BID® Daily Newsletter
Aug 19, 2024

BID® Daily Newsletter

Aug 19, 2024

Are Your DEI Efforts Half-Baked?

Summary: If you’re putting energy into DEI projects, it’s important to know if your efforts are creating results. Here’s what you should measure and how.

Most recipes for baked goods include flour and sugar. There’s also usually a fat, like oil or butter. Eggs help hold the ingredients together, and then there might be a leavening agent such as baking powder or baking soda. Getting the amounts right can have a huge impact on the taste and form of what you’re baking, and even then, there are still some variables.
Finding the right ingredients, ratios, and recipe for a diverse, equitable, and inclusive (DEI) workplace can be just as complex, but vital for your community financial institution (CFI). Nurturing these elements can increase innovation, attract talent and customers, create a culture of trust, help retain employees, and empower people to reach their full potential.
What’s more, DEI can help grow a CFI’s bottom line.
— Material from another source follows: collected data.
First-principles data

We ran r²SCAN+D3(BJ) on trigonal MoReS3Se (P3m1) and found that its E_form is -0.67 eV per atom.
We ran PBEsol on monoclinic Ag2Al2TeS3 (C2) and found that its E_form is -0.62 eV per atom.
{"formula": "Ni₃CoPd₂Fe₂Mn₄", "sg": "No. 107", "xc": "LDA", "total magnetic moment per atom [μ_B/atom]": 2.0}
{"formula": "Sn₃N₄", "sg": "No. 62", "xc": "MACE-MPA-0 (machine-learned potential)", "atomic volume [Å^3/atom]": 13}
{"formula": "FeCoAs", "sg": "No. 216", "xc": "r2SCAN", "remark": "doubtful: the cell is unstable against strain in DFT", "stiffness matrix element C11 [GPa]": 79.48, "stiffness matrix element C12 [GPa]": 165.2, "stiffness matrix element C44 [GPa]": -14.60}
{"formula": "SnCd₄O₅", "sg": "No. 79", "xc": "PBEsol", "calculated energy gap [eV]": 0.8}
{"formula": "C₈H₁₂S₄", "sg": "No. 2", "xc": "HSE06+D3", "remark": "doubtful", "me* [m_e]": 2.45}
{"formula": "Ce₂GeCl₂", "sg": "No. 164", "case": "P = 4 GPa", "xc": "rev-vdW-DF2", "total magnetic moment per atom [μ_B/atom]": 0.4}
{"formula": "LaNaK₂F₆", "sg": "No. 127", "xc": "HSE06", "atomic volume [Å^3/atom]": 19}
{"formula": "Cu2AsCl", "sg": "P3m1", "case": "at 1.5 GPa", "xc": "PBEsol", "calculated energy gap [eV]": 0.0}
Computed values

When gaseous RhF(CO)2⁺ (cation of: dicarbonylfluororhodium) is calculated with ωB97M-V//ωB97X-D3(BJ), the spin multiplicity of the ground state is 2. When the band of the bend of OH bonded to two Hf (the lower in wavenumber of 2 such; 2 modes per cell) at the reacting site before the step O-H* + WF6 → O-WF5* + HF on hydroxyl-terminated monoclinic HfO2(-111) with 2.3 terminal and 2.3 bridged OH per nm² (simulation cell of 1.3 nm²) is calculated with rev-vdW-DF2 (remark: not checked against measurements), the integrated IR absorption intensity per cell, polarised along the surface normal is 49 km/mol.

Calculations on MnRu₅Ga₆ (Immm, #71) with r²SCAN yield an average volume per atom of 13.6 A^3/atom.
With r²SCAN+rVV10, we obtain for Ca₃SnI₈ (R-3m, #166) an average volume per atom of 40.4 A^3/atom.
Calculations on PtGaO₂ (R-3m, #166) with r²SCAN yield an average volume per atom of 11.2 A^3/atom.
With r²SCAN, we obtain for Ga₃Sn₅ (P4/mmm, #123) an average volume per atom of 24.1 A^3/atom.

Calculated properties

| crystal | space group | theory | calculated bandgap [eV] |
|---|---|---|---|
| InGaSbAs | P3m1, no. 156 | r²SCAN+rVV10 | 0.2 |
DFT results

With AM05, we obtain for orthorhombic Na4Mg2Zn2SbAs3 (Fmm2, No. 42) (remark: doubtful: the cell and its end members may not have kept one structure) an enthalpy of mixing ΔH_mix from the P-4m2 end members Na2MgZnAs2 and Na2MgZnSb2 of 8.660 meV/atom.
NaRb5Se3 in P-62m by PBE -> calculated smallest direct gap 1.131 eV
PtTiSi in F-43m, -2.4% (001) biaxial strain by PBE -> calculated smallest direct gap 1.537 eV
Mg2GeSiO6 in Cc, -2.4% (010) biaxial strain by WC -> calculated smallest direct gap 3.428 eV
Al2GaBP4 in Cm by HSE06@PBE -> calculated smallest direct gap 1.477 eV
DFT results

KCr₃Se₃ (space group P6₃/m) / HSE06 / calculated band-gap energy 1.6 eV
Ti₈VSi₂ (space group C2/m) / r2SCAN / calculated band-gap energy 0.0 eV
{"compound": "manganese chromium fluoride (MnCrF7)", "space_group": "P-1", "method": "r²SCAN+U+rVV10", "E_form [eV atom⁻¹]": -2.7}
{"compound": "rutile iron difluoride", "lab value": "formation enthalpy = -706 kJ/mol (298 K)", "method": "r²SCAN+U", "E_form [eV atom⁻¹]": -2.5}
{"compound": "NaPb3PmO5", "space_group": "Pmma", "method": "r2SCAN meta-GGA", "E_form [eV atom⁻¹]": -1.8}
{"compound": "Ba2La2NiAs4", "space_group": "P-6m2", "method": "r2SCAN meta-GGA", "E_form [eV atom⁻¹]": -1.2}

Compound  Case  Theory  Remark  Log10 of the uptake rate on Ru(0001) over that on SiO2 (250 °C)
pair of bare Ru(0001) and, as its reference, amorphous SiO2 with 4.1 OH/nm²  initial uptake of bis(cyclopentadienyl)ruthenium after the inhibitor butylphosphonic acid (100 Pa; a layer with a one-molecule gap in each cell wherever it stays), at 10 Pa precursor  transition-state theory on optB88-vdW//r²SCAN+rVV10 (no better than guessing on published processes)  r2SCAN+rVV10 missed its lab check on sticking probabilities; first steps on ideal surfaces, not a film's selectivity; one patch of a glass that a learned potential made; the slab has a lower form; this approach missed its lab check on selectivity; uptake on Ru(0001) is rough  -3.6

DFT results

When OSiZn3 [Imma] is calculated with N12, the theoretical electronic band gap is 0.00 eV.

When C10H14FeN4O12 [P-1] (external pressure of 2 GPa) is calculated with B1WC, the theoretical electronic band gap is 1.64 eV.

{"formula": "monoclinic Sn₂Ge₃Se₂Te₃", "sg": "Cm, #8", "xc": "SevenNet-0 (machine-learned potential)", "ΔH_f [eV/atom]": -0.24}
{"formula": "rhombohedral Bi₂Te₂Se", "sg": "R-3m, #166", "case": "two-dimensional crystal, 1L", "xc": "DFT-LDA", "remark": "doubtful: it includes the strain energy of another functional's geometry", "ΔH_f [eV/atom]": -0.21}
{"formula": "MnFe2Pt4Ni5", "sg": "P4mm", "xc": "PET-OMat-S (machine-learned potential)", "ΔH_f [eV/atom]": -0.18}
{"formula": "anatase titanium(IV) oxide", "sg": "I4₁/amd, #141", "xc": "BLYP", "remark": "doubtful: it includes the strain energy of another functional's geometry", "ΔH_f [eV/atom]": -3.19, "measured": "formation enthalpy -938.7 kJ/mol (298 K, NIST-JANAF thermochemical tables)"}
{"formula": "orthorhombic Rh₂Co₂NiPtAl₆", "sg": "Imm2, #44", "xc": "GGA-PBEsol", "ΔH_f [eV/atom]": -0.79}
{"formula": "Ni6CuIn3Au2", "sg": "Pmm2", "xc": "r²SCAN", "remark": "doubtful: it includes the strain energy of another functional's geometry", "ΔH_f [eV/atom]": 0.01}
{"formula": "rhombohedral Zr₂IrAuSn₂", "sg": "R3m, #160", "xc": "PET-MAD-S 1.6+D3(BJ) (machine-learned potential)", "ΔH_f [eV/atom]": -0.82}
{"formula": "cubic NiIn₂O₄", "sg": "Fd-3m, #227", "xc": "GGA-PBEsol", "ΔH_f [eV/atom]": -1.24}
{"formula": "orthorhombic GeSi₅", "sg": "Imm2, #44", "xc": "GGA-PBE", "remark": "doubtful: it includes the strain energy of another functional's geometry", "ΔH_f [eV/atom]": 0.02}
{"formula": "orthorhombic Cd₂MnS₃", "sg": "Imm2, #44", "xc": "GGA-PBEsol", "ΔH_f [eV/atom]": -0.56}
{"formula": "monoclinic SnSi₂", "sg": "C2/m, #12", "xc": "PET-OMAD-S (machine-learned potential)", "ΔH_f [eV/atom]": 0.10}
{"formula": "cubic Li₂AgPb", "sg": "F-43m, #216", "xc": "PET-MAD-S 1.6 (machine-learned potential)", "ΔH_f [eV/atom]": -0.31}
{"formula": "trigonal Sc₃InGa₂N₆", "sg": "P3m1, #156", "xc": "DFT-LDA", "ΔH_f [eV/atom]": -1.29}
{"formula": "triclinic Ba₂Sr₂Hf₃ZrO₁₂", "sg": "P-1, #2", "xc": "GGA-PBE", "ΔH_f [eV/atom]": -3.38}
{"formula": "cubic Si₄GeC₃", "sg": "P-43m, #215", "xc": "PET-MAD-S 1.6 (machine-learned potential)", "ΔH_f [eV/atom]": 0.16}
{"formula": "Janus PtSSe", "sg": "P3m1", "xc": "GGA-PBEsol", "remark": "doubtful: it includes the strain energy of another functional's geometry", "ΔH_f [eV/atom]": -0.41}
{"formula": "ZnHgSeTe", "sg": "R3m", "xc": "GGA-PBEsol", "ΔH_f [eV/atom]": -0.30}
{"formula": "Al2ScGaO6", "sg": "Cm", "xc": "SevenNet-l3i5 (machine-learned potential)", "ΔH_f [eV/atom]": -2.76}
{"formula": "Nb2O5", "sg": "Pmmn", "xc": "GGA-PBEsol", "ΔH_f [eV/atom]": -2.76, "measured": "Nb2O5 (phase not stated): formation enthalpy -1900 kJ/mol, or -2.813 eV/atom (298 K)"}
{"formula": "tetragonal LiGe", "sg": "I4₁/a, #88", "xc": "PET-OMAD-S (machine-learned potential)", "ΔH_f [eV/atom]": -0.30}
{"formula": "NiMn", "sg": "R-3m", "xc": "PET-OMat-S (machine-learned potential)", "ΔH_f [eV/atom]": 0.06}
{"formula": "trigonal MnCo₂", "sg": "P-3m1, #164", "xc": "MS2", "remark": "doubtful: it includes the strain energy of another functional's geometry", "ΔH_f [eV/atom]": 0.20}
{"formula": "MgCdZnO3", "sg": "Cmc21", "xc": "PBE+D3", "remark": "doubtful: it includes the strain energy of another functional's geometry", "ΔH_f [eV/atom]": -1.70}
{"formula": "monoclinic Bi₄S₃Te₃", "sg": "C2/m, #12", "xc": "DFT-LDA", "remark": "doubtful: it includes the strain energy of another functional's geometry", "ΔH_f [eV/atom]": -0.33}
Simulation summary

1. 1T-NiTe2 (P-3m1): PBEsol atomic volume 21.8 Å3/atom; vs measured: volume 22.94 Å³/atom (diffraction)
2. AcCl₃ (P6₃/m): r2SCAN, on the structure from r2SCAN+rVV10 ε∞ (r2SCAN) 3.26
3. TaNbTe₂I₂ (Cm): r2SCAN+rVV10 atomic volume 29.0 Å3/atom
4. Cs₂YInH₆ (Fm3̄m): HSE06 computed E_gap 2.02 eV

Calculated properties

Calculations on a Zn atom (neighbours O at 1.90, 1.96, 2.02 and 2.14 Å; nearest metal In at 2.82 Å; 1.96 Å from the defect) at an O vacancy (charge +2; the missing O was bonded to 1 In and 3 Zn; nearest metals Zn at 2.0 Å, In at 2.2 Å, Zn at 2.4 Å, Zn at 2.7 Å and Zn at 3.3 Å) in non-crystalline InGaZnO₄ with LAK on r²SCAN geometries (remark: such values missed their lab check; a learned potential made the glass; includes a lasting rearrangement of the glass) yield a ⁶⁷Zn quadrupole coupling C_Q (eQV_zz/h) of -22.2 MHz and an asymmetry parameter η of the electric field gradient tensor of 0.81.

First-principles data

C dangling bond (backed by three Si, a C adatom on the hollow site) near the interface of SiO2 on the polar faces of 4H-SiC (model 3), 0.4 Å into the amorphous SiO2 from interface 1, the Si face, (0001), of 4H-SiC against SiO2
functional: TASK
remark: one site in one model; the same calculation in HSE06 missed its lab check
transition level above valence band of 4H-SiC (0/-1): 1.72 eV

near-interface O vacancy in Al$_2$O$_3$/4H-SiC(0001), 1.8 Å into the amorphous Al2O3 from interface 2, the C face, (000-1), of 4H-SiC against Al2O3, at a site bonded to 3 Al
functional: DFT (r2SCAN)
remark: one site in one model; the glass itself may hold the carrier; includes a wider rearrangement of the stack; not converged with the cell's size; a lower structure may be missing; the same calculation in HSE06 missed its lab check
transition level above valence band of 4H-SiC (+2/+1): 0.36 eV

According to a 2022 McKinsey report, businesses with DEI programs that encouraged a greater ethnic and cultural variety among employees were 36% more likely to have above-average profitability than companies that lacked similar DEI initiatives. Companies that deliberately hired both women and men outperformed peers with less gender diversity by 48%.
What To Measure
So, what exactly should you be measuring and tracking for your DEI efforts? Consider what you hope each of these initiatives will do, and what will have the greatest impact on your current and potential employees.
Your list might look something like this:
  • Hiring practices. What proportion of the people you’ve interviewed for job openings in the past year were not like the majority group in terms of their gender or cultural background? How many of those candidates did your CFI hire? 
  • Retention strategies. Diverse hiring practices are well and good, but they’re not as effective if your CFI is not retaining the talent it is hiring. Review your company’s employee retention averages and pay close attention to the turnover rate among employees from underrepresented groups.
  • Advancement opportunities. You might also consider what steps you’ve taken to increase the chances that people who are different than your majority have to advance their careers. Career mobility is a key factor for an equitable work environment.
  • Employee engagement. Engaged employees are employees who feel included, comfortable, and supported. Inclusion scores can help you assess how inclusive your work environment really is. Provide employee resource groups to both encourage inclusivity and opportunities to build community within your organization and gain insight on how effective they are.
How To Collect the Insights You Need
Your measurements are tools that help you look at your efforts around DEI. They aren’t the whole picture, but they do give you a valuable vantage point as you work to create a corporate culture where everyone can thrive. 
Here are a few ways to collect the data you need in order to assess your DEI program’s effectiveness:
  • Diversity index. A diversity index is a Key Performance Indicator (KPI) metric that will help you assess whether or not your hiring practices reach the level of diversity you are striving for. By obtaining these analytics, you can see if your hiring practices are meeting your CFI’s DEI goals.
  • Equity ratios. Use equity ratios to evaluate equal career advancement opportunities and fair pay practices. Track representation among your leadership teams and the rate of promotions, and this will tell you how equitable your organization really is when it comes to equal pay and advancement.
  • Inclusion index. Gather feedback directly from your employees by using an inclusion index, which can come in the form of employee opinion surveys. Be thoughtful and thorough with the questions you come up with to gauge how your employees really feel about your organization’s inclusiveness and sense of equity and belonging. Break down your results by the underrepresented groups that DEI aims to lift up so that you can see who feels supported and where you might have gaps to address.
Diversity, equity, and inclusion are big topics, and not everything about them can be measured. That said, breaking them down into individual efforts and tracking the logical results of those efforts can help a CFI move the needle in the right direction.